Luck had slipped Zarqawi through countless checkpoints in the past two years. It had hidden him from our helicopters in Yusufiyah a few weeks earlier and had been there when our camera gyroscope locked up and spun out and lost him on the road between Ramadi and Rawah a year earlier. Luck helped every bomb that went undetected beneath a roadway or hidden behind clothing. But luck now swung to our side: Before we had to decide whether to move on the building, two figures walked out its front door.
No more than three or four seconds passed between when the two emerged into the sunlight from under the building veranda and when they got into the white pickup a few feet in front of it. In that time, both J.C. and one of his team members picked up his movements.

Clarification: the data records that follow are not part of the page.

Calculated properties

C$_{26}$H$_{20}$FeN$_{10}$O$_4$S$_2$ (P$\bar{1}$, no. 2)
functional: r2SCAN+rVV10
total magnetic moment per atom: 0.06 μB/atom

MnKRb2O4 (Imm2)
functional: r2SCAN+U
electric field gradient V$_{zz}$ at Rb: 7.64 ×10²¹ V/m²
asymmetry parameter of the electric field gradient at Rb: 0.68
magnitude of C$_Q$(Rb): 24.7 MHz
highest zero-field quadrupole resonance frequency of the Rb nuclei: 13.3 MHz
electric field gradient V$_{zz}$ at K: -1.82 ×10²¹ V/m²
asymmetry parameter of the electric field gradient at K: 0.36

Sr$_2$Ca$_2$Zn$_3$Si$_5$ (P$\bar{6}$m2, no. 187)
functional: r²SCAN
unscreened Drude plasma energy: 3.56 eV
minimum unscreened ħω_p over polarizations: 0.22 eV
lowest plasmon energy ħω_pl: 13.12 eV
solar absorptance at zero transmittance: 53 %
fraction of daylight transmitted by a 10-nm-thick film: 29 %
spectral width of the hyperbolic regime: 0.52 eV

Cs$_4$SrSn$_3$Se$_9$ (R3, no. 146)
functional: r2SCAN+rVV10
ratio of bulk modulus to shear modulus: 1.85
longitudinal wave speed c$_L$: 2.72 km/s
sound velocity v$_T$ (shear mode): 1.52 km/s
Debye sound velocity v$_D$: 1.70 km/s
characteristic Debye temperature Θ: 155 K
minimum lattice thermal conductivity: 0.30 W m⁻¹ K⁻¹

Mg$_4$NiZn$_3$ (P4/mmm, no. 123)
functional: r²SCAN
per-atom electron population of the occupied Ni(3d) states: 9.1
occupied Ni 3d band center relative to the Fermi level: -1.57 eV
per-atom electron population of the occupied Zn(3d) states: 10
occupied Zn 3d band center relative to the Fermi level: -7.71 eV

CaAg2In5 (Immm)
functional: r²SCAN
electric field gradient V$_{zz}$ at Ca: 1.63 ×10²¹ V/m²
asymmetry parameter of the electric field gradient at Ca: 0.07
magnitude of C$_Q$(Ca): 1.60 MHz
highest zero-field quadrupole resonance frequency of the Ca nuclei: 0.343 MHz
electric field gradient V$_{zz}$ at Ag: -3.25 ×10²¹ V/m²
asymmetry parameter of the electric field gradient at Ag: 0.84

Fe2Al (I41/amd)
functional: r²SCAN
mean net atomic charge of Fe from Bader analysis: -0.60 e
mean net atomic charge of Al from Bader analysis: 1.20 e

cubic BaPbO$_3$ (Pm$\bar{3}$m, no. 221)
functional: r²SCAN
V/N: 15.8 Å^3/atom
observed: BaPbO3 (C2/m): volume = 15.47 Å³/atom (diffraction)

ordered Ni$_2$Ge$_{0.5}$Si$_{0.5}$ (Pnma, no. 62)
functional: r²SCAN
minimum nickel–silicon bond distance d$_{min}$: 2.25 Å
minimum nickel–germanium bond distance d$_{min}$: 2.27 Å

NbWIr2 (P4/mmm)
functional: r²SCAN
reflectivity at 450 nm: 57 %
reflectivity at 550 nm: 57 %
reflectivity at 633 nm: 53 %
reflectivity at 650 nm: 52 %

Mo$_3$C$_2$ (R$\bar{3}$c, no. 167)
functional: r²SCAN
lightness (L*): 81
CIELAB a*: -1
CIELAB yellow-blue coordinate b*: 3
CIELAB chroma: 3

Zr2AtCl5 (Amm2)
functional: r2SCAN+rVV10
E$_f$: -1.89 eV atom⁻¹

Cs$_4$CaPb$_3$F$_{12}$ (Im$\bar{3}$m, no. 229)
functional: r2SCAN shifted to the HSE06 gap
lowest photon energy with direct absorption coefficient α$_{dir}$ ≥ 10 μm⁻¹: 5.11 eV
linear absorption coefficient (direct transitions, 589 nm): 0.00 per μm
theoretical maximum power conversion efficiency of a 0.5 μm thick solar cell from direct absorption: 0.0 %

In$_3$Te$_2$Se$_2$ (C2/m, no. 12)
functional: r2SCAN+rVV10
mean net atomic charge of In from Bader analysis: 0.96 e
mean net atomic charge of Te from Bader analysis: -0.57 e
mean net atomic charge of Se from Bader analysis: -0.87 e

Rb$_3$NaU$_3$S$_8$ (R$\bar{3}$m, no. 166)
functional: r2SCAN+rVV10
average QTAIM atomic volume of Rb: 28.7 Å^3
average QTAIM atomic volume of Na: 9.1 Å^3
average QTAIM atomic volume of U: 19.9 Å^3
average QTAIM atomic volume of S: 33.7 Å^3

TiNbGa$_2$ (Amm2, no. 38)
functional: r²SCAN
absorptive part of the interband relative permittivity at 0.5 eV: 30
absorptive part of the interband relative permittivity at 0.75 eV: 29
absorptive part of the interband relative permittivity at 1 eV: 26
absorptive part of the interband relative permittivity at 1.25 eV: 27
absorptive part of the interband relative permittivity at 1.5 eV: 23
absorptive part of the interband relative permittivity at 2 eV: 19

That’s Rahman, they said. Follow him.
The white pickup with a red stripe, which had deposited the sheikh-looking man with the flowing robes, peeled away from the building. The car began to look like a shuttle, ferrying between this building and, inevitably, somewhere else.
Steve came in again and told me Abd al-Rahman had left Baqubah. It was now late afternoon, and the JOC beyond the plywood wall was loud. People were on phones, coordinating the ISR that Steve had pulled in and that was flying high overhead toward Baqubah. Soon we had six, and then nine, orbits stacked in the sky, watching four targets—the silver sedan still in Baghdad, the way station in Baqubah, the blue Bongo still parked there, and now the white pickup hauling out of town. We needed that many eyes, but we risked spooking the targets as the airspace became congested. Inside the JOC, Steve’s team began to work out how it was going to go down. What are we hitting? What is Baghdad saying?